Huberman et al., 2019 introduced such a model and framework for the Bitcoin payment system. We adapt it here to study the dynamics of the basefee.
All the code is available in this repo, with some preliminary documentation here. You can also download the abm1559
package from PyPi and reproduce all the analysis here yourself!
We have several entities. Users come in randomly (following a Poisson process) and create and send transactions. The transactions are received by a transaction pool, from which the $x$ best valid transactions are included in a block created at fixed intervals. $x$ depends on how many valid transactions exist in the pool (e.g., how many post a gasprice exceeding the prevailing basefee in 1559 paradigm) and the block gas limit. Once transactions are included in the block, and the block is included in the chain, transactions are removed from the transaction pool.
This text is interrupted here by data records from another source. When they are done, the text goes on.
Q: What does an ML model of a dielectric-dependent hybrid + spin-orbit coupling give for the YInO3–Ag0.5K0.5NbO3 heterointerface (substrate: AgNbO3(001)) (remark: this method failed a lab check)?
A: The ΔE_c (K0.5Ag0.5NbO3 relative to YInO3) is -2.03 eV.

Task: estimate the ML model of a dielectric-dependent hybrid + spin-orbit coupling result for the β-Ga2O3–β-AlGaO3 heterointerface (substrate: β-Al0.25In0.25Ga1.5O3(010)) (remark: this method failed a lab check).
Answer: ΔE_c (β-AlGaO3 relative to β-Ga2O3) 1.04 eV

Q: What does an ML model of a dielectric-dependent hybrid + spin-orbit coupling give for the NaNb0.75Ta0.25O3–LaSc0.5Al0.5O3 heterointerface (substrate: SrZr0.5Hf0.5O3(001)) (remark: this method failed a lab check)?
A: The ΔE_c (LaAl0.5Sc0.5O3 relative to NaTa0.25Nb0.75O3) is 2.76 eV.

Task: estimate the ML model of a dielectric-dependent hybrid + spin-orbit coupling result for the β-Al1.5In0.25Ga0.25O3–β-Al1.25In0.25Ga0.5O3 heterointerface (substrate: β-Al0.25Ga1.75O3(−201)) (remark: this method failed a lab check).
Answer: ΔE_c (β-Al1.25In0.25Ga0.5O3 relative to β-Al1.5In0.25Ga0.25O3) -0.24 eV

Task: estimate the ML model of a dielectric-dependent hybrid + spin-orbit coupling result for LaAl0.75In0.25O3/Ba0.5Pb0.5SnO3 on NdScO3(001) (remark: this method failed a lab check).
Answer: ΔE_c (Ba0.5Pb0.5SnO3 relative to LaAl0.75In0.25O3) -2.91 eV

Task: estimate the ML model of a dielectric-dependent hybrid + spin-orbit coupling result for the SrHfO3–Sr0.5Ba0.5HfO3 heterointerface (substrate: BaSnO3(001)) (remark: this method failed a lab check).
Answer: ΔE_c (Ba0.5Sr0.5HfO3 relative to SrHfO3) -0.32 eV

Q: What does an ML model of a dielectric-dependent hybrid + spin-orbit coupling give for the β-Ga1.75In0.25O3–β-Ga0.75Al1.25O3 heterointerface (substrate: β-Al1.25In0.25Ga0.5O3(001)) (remark: this method failed a lab check)?
A: The ΔE_c (β-Al1.25Ga0.75O3 relative to β-In0.25Ga1.75O3) is 1.35 eV.

Task: estimate the ML model of a dielectric-dependent hybrid + spin-orbit coupling result for the β-Ga1.75In0.25O3–β-Al1.25In0.25Ga0.5O3 heterointerface (substrate: β-Al1.5Ga0.5O3(−201)) (remark: this method failed a lab check).
Answer: ΔE_c (β-Al1.25In0.25Ga0.5O3 relative to β-In0.25Ga1.75O3) 0.87 eV

Q: What does an ML model of a dielectric-dependent hybrid + spin-orbit coupling give for the β-In0.5Al0.5GaO3–β-In0.25Al0.75GaO3 heterointerface (substrate: β-Al0.25Ga1.75O3(010)) (remark: this method failed a lab check)?
A: The ΔE_c (β-Al0.75In0.25GaO3 relative to β-Al0.5In0.5GaO3) is 0.66 eV.

Q: What does an ML model of a dielectric-dependent hybrid + spin-orbit coupling give for the SrTiO3–Ag0.5K0.5NbO3 heterointerface (substrate: NaNbO3(001)) (remark: this method failed a lab check)?
A: The ΔE_c (K0.5Ag0.5NbO3 relative to SrTiO3) is -0.63 eV.

Q: What does an ML model of a dielectric-dependent hybrid + spin-orbit coupling give for the SrTi0.5Sn0.5O3–KNb0.75Ta0.25O3 heterointerface (substrate: Sr0.5Pb0.5SnO3(001)) (remark: this method failed a lab check)?
A: The ΔE_c (KTa0.25Nb0.75O3 relative to SrSn0.5Ti0.5O3) is -1.70 eV.

Q: What does an ML model of a dielectric-dependent hybrid + spin-orbit coupling give for the LaGaO3–PbSn0.5Hf0.5O3 heterointerface (substrate: SrTiO3(001)) (remark: this method failed a lab check)?
A: The ΔE_c (PbHf0.5Sn0.5O3 relative to LaGaO3) is -1.78 eV.

Task: estimate the ML model of a dielectric-dependent hybrid + spin-orbit coupling result for the β-In0.5Al0.5GaO3–β-Ga1.5Al0.5O3 heterointerface (substrate: β-Al1.25In0.25Ga0.5O3(−201)) (remark: this method failed a lab check).
Answer: ΔE_c (β-Al0.5Ga1.5O3 relative to β-Al0.5In0.5GaO3) 0.30 eV

Task: estimate the ML model of a dielectric-dependent hybrid + spin-orbit coupling result for Ba0.5Pb0.5HfO3/Sr0.5Ca0.5ZrO3 on KNb0.75Sb0.25O3(001) (remark: this method failed a lab check).
Answer: ΔE_c (Sr0.5Ca0.5ZrO3 relative to Ba0.5Pb0.5HfO3) 1.21 eV

Task: estimate the ML model of a dielectric-dependent hybrid + spin-orbit coupling result for the Sr0.5Pb0.5Hf0.25Ti0.75O3–SrHfO3 heterointerface (substrate: AgTaO3(001)) (remark: this method failed a lab check).
Answer: ΔE_c (SrHfO3 relative to Sr0.5Pb0.5Hf0.25Ti0.75O3) 2.31 eV

Task: estimate the ML model of a dielectric-dependent hybrid + spin-orbit coupling result for SrSn0.25Ti0.75O3/NaSbO3 on LaAlO3(001) (remark: this method failed a lab check).
Answer: ΔE_c (NaSbO3 relative to SrSn0.25Ti0.75O3) -0.87 eV

Q: What does an ML model of a dielectric-dependent hybrid + spin-orbit coupling give for the β-Ga1.5Al0.5O3–β-Al0.5In0.25Ga1.25O3 heterointerface (substrate: β-Al1.5In0.5O3(001)) (remark: this method failed a lab check)?
A: The ΔE_c (β-Al0.5In0.25Ga1.25O3 relative to β-Al0.5Ga1.5O3) is -0.19 eV.

Task: estimate the ML model of a dielectric-dependent hybrid + spin-orbit coupling result for the BaTi0.25Hf0.75O3–KTaO3 heterointerface (substrate: LaSc0.25In0.75O3(001)) (remark: this method failed a lab check).
Answer: ΔE_c (KTaO3 relative to BaHf0.75Ti0.25O3) -0.73 eV

Task: estimate the ML model of a dielectric-dependent hybrid + spin-orbit coupling result for β-AlIn0.5Ga0.5O3/β-Al0.5Ga1.5O3 on β-Ga2O3(010) (remark: this method failed a lab check).
Answer: ΔE_c (β-Al0.5Ga1.5O3 relative to β-AlIn0.5Ga0.5O3) 0.44 eV

Task: estimate the ML model of a dielectric-dependent hybrid + spin-orbit coupling result for the SrZrO3–PbSnO3 heterointerface (substrate: LaScO3(001)) (remark: this method failed a lab check).
Answer: ΔE_c (PbSnO3 relative to SrZrO3) -1.85 eV

Task: estimate the ML model of a dielectric-dependent hybrid + spin-orbit coupling result for the Pb0.5Ba0.5HfO3–KNbO3 heterointerface (substrate: SrTiO3(001)) (remark: this method failed a lab check).
Answer: ΔE_c (KNbO3 relative to Ba0.5Pb0.5HfO3) -1.61 eV

Q: What does an ML model of a dielectric-dependent hybrid + spin-orbit coupling give for β-Al1.5In0.5O3/β-Ga2O3 on β-Al1.25Ga0.75O3(001) (remark: this method failed a lab check)?
A: The ΔE_c (β-Ga2O3 relative to β-Al1.5In0.5O3) is -0.75 eV.

Q: What does an ML model of a dielectric-dependent hybrid + spin-orbit coupling give for NaTa0.25Sb0.75O3/NaSbO3 on LSAT(001) (remark: this method failed a lab check)?
A: The ΔE_c (NaSbO3 relative to NaTa0.25Sb0.75O3) is -1.16 eV.

Task: estimate the ML model of a dielectric-dependent hybrid + spin-orbit coupling result for the β-Al1.5In0.25Ga0.25O3–β-Al0.75In0.5Ga0.75O3 heterointerface (substrate: β-Al0.75Ga1.25O3(−201)) (remark: this method failed a lab check).
Answer: ΔE_c (β-Al0.75In0.5Ga0.75O3 relative to β-Al1.5In0.25Ga0.25O3) -0.87 eV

How do users set their parameters? Users have their own internal ways of evaluating their costs. Users obtain a certain value from having their transaction included, which we call $v$. $v$ is different for every user. This value is fixed but their overall payoff decreases the longer they wait to be included. Some users have higher time preferences than others, and their payoff decreases faster than others the longer they wait. Put together, we have the following:
$$ \texttt{payoff} = \texttt{value} - \texttt{cost from waiting} - \texttt{transaction fee} $$Users expect to wait for a certain amount of time. In this essay, we set this to a fixed value -- somewhat arbitrarily we choose 5. This can be readily understood in the following way. Users estimate what their payoff will be from getting included 5 blocks from now, assuming basefee remains constant. If this payoff is negative, they decide not to send the transaction to the pool (in queuing terminology, they balk). We'll play with this assumption later.
The scenario is set up this way to study stationarity: assuming some demand comes in from a fixed distribution at regular intervals, we must expect basefee to reach some stationary value and stay there. It is then reasonable for users, at this stationary point, to consider that 5 blocks from now basefee will still be at the same level. In the nonstationary case, when for instance a systemic change in the demand happens (e.g., the rate of Poisson arrivals increases), a user may want to hedge their bets by estimating their future payoffs in a different way, taking into account that basefee might increase instead. This strategy would probably be a good idea during the transition phase, when basefee shifts from one stationary point to a new one.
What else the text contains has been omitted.